- _Problem A_: List the two conferences that the notes on Roman Florence say the ongoing work was presented at, along with the title given for each presentation and the place where each conference was held.
- _Problem B_: According to the notes on Roman Florence, which architect recorded the Roman remains that came to light around the present Piazza della Repubblica?

[Opening Page text section]

This chapter is the outgrowth of joint research with Donald J. Watts on the Roman layers under the Duomo of Florence . We presented this ongoing work at the Nexus’98 conference in Mantua, Italy, “Roman Code”, and the 1998 Bridges Conference, Winfield, Kansas, “Traces of the Geometrical Ordering of Roman Florence”. I wish to acknowledge the important contributions of Donald J. Watts to the hypothesis presented in this chapter, as well as his work on the illustrations. What follows is based on maps at 1:5,000 and 1:25,000 published in 1996 by the Istituto Geografico Militare, Florence, based on satellite imagery. Given the scale involved, it was impossible to personally take measurements.
- 2.
Little remains of Roman Florence, but recently there has been a revived interest in understanding the city’s origins. A good recent source is Alle Origini di Firenze, dalla Preistoria alla Citta Romana (Capecchi 1996), the catalogue for an exhibition at the Museo Firenze Come’era. Although the two main streets and the location of city gates followed typical Roman typology, the city wall of Florentia appears to have deviated from the ideal rectangle in the southeast corner, to respond to topography of the site near the river, as revealed by excavations below the Piazza della Signoria . In the late nineteenth century the urban renewal of a large area around the present Piazza della Repubblica brought to light many Roman remains, but did not allow time for systematic excavation. They were recorded by the architect Corinto Corinti , whose drawings and notebooks are catalogued in (Orefice 1986). Today one can visit the south gate of the Roman city, see the outline of the city wall on the east marked in the street at one point, and visit the crypt of Santa Reparata below the Duomo, where a sequence of churches were built over Roman housing. A Roman house excavated in the late 19th century can also be glimpsed below the Baptistery of San Giovanni .

[Closing Page text section]
[Opening Material provided section]

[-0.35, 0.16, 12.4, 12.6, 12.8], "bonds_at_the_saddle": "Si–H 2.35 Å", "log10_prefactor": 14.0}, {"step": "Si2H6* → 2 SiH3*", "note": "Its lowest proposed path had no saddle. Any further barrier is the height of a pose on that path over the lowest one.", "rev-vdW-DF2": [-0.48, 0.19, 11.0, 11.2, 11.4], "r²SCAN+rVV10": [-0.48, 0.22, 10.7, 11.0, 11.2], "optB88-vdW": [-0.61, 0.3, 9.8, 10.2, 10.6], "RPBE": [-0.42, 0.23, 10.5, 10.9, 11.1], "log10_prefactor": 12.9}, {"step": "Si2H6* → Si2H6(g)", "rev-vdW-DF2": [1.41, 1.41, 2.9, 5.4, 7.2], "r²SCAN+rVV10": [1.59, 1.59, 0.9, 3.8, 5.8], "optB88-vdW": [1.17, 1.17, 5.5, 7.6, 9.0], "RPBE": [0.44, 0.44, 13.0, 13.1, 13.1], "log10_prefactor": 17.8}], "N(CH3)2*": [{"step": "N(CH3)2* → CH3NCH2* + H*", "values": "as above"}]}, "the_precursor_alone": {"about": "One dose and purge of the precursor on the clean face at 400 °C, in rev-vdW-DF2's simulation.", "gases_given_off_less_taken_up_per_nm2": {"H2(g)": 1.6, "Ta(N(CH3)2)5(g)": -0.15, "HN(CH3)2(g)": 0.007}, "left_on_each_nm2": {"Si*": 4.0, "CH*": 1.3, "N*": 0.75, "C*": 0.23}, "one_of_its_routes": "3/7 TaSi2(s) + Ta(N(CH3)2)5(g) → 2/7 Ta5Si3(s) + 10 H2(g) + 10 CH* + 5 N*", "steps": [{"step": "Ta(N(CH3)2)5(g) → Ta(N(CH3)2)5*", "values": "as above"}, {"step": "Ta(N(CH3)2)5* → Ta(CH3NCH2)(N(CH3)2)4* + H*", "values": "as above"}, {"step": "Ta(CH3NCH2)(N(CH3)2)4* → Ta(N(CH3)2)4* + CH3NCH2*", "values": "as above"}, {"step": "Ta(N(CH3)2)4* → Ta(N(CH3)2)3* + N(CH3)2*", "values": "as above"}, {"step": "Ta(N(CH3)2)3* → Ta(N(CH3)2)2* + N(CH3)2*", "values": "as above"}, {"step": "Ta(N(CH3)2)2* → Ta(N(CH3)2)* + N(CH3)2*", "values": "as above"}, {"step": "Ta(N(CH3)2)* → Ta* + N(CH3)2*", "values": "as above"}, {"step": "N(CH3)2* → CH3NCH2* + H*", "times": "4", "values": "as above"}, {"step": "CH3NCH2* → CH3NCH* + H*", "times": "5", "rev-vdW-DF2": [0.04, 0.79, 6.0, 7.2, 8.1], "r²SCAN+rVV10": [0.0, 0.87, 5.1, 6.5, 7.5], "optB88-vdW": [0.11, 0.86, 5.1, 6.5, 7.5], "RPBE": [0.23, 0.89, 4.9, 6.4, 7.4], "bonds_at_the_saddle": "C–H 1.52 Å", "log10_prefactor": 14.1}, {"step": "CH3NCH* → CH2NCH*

[Closing Material provided section]

- _Exercise output A_:
- Nexus'98 conference: "Roman Code", Mantua, Italy
- 1998 Bridges Conference: "Traces of the Geometrical Ordering of Roman Florence", Winfield, Kansas

- _Exercise output B_: Corinto Corinti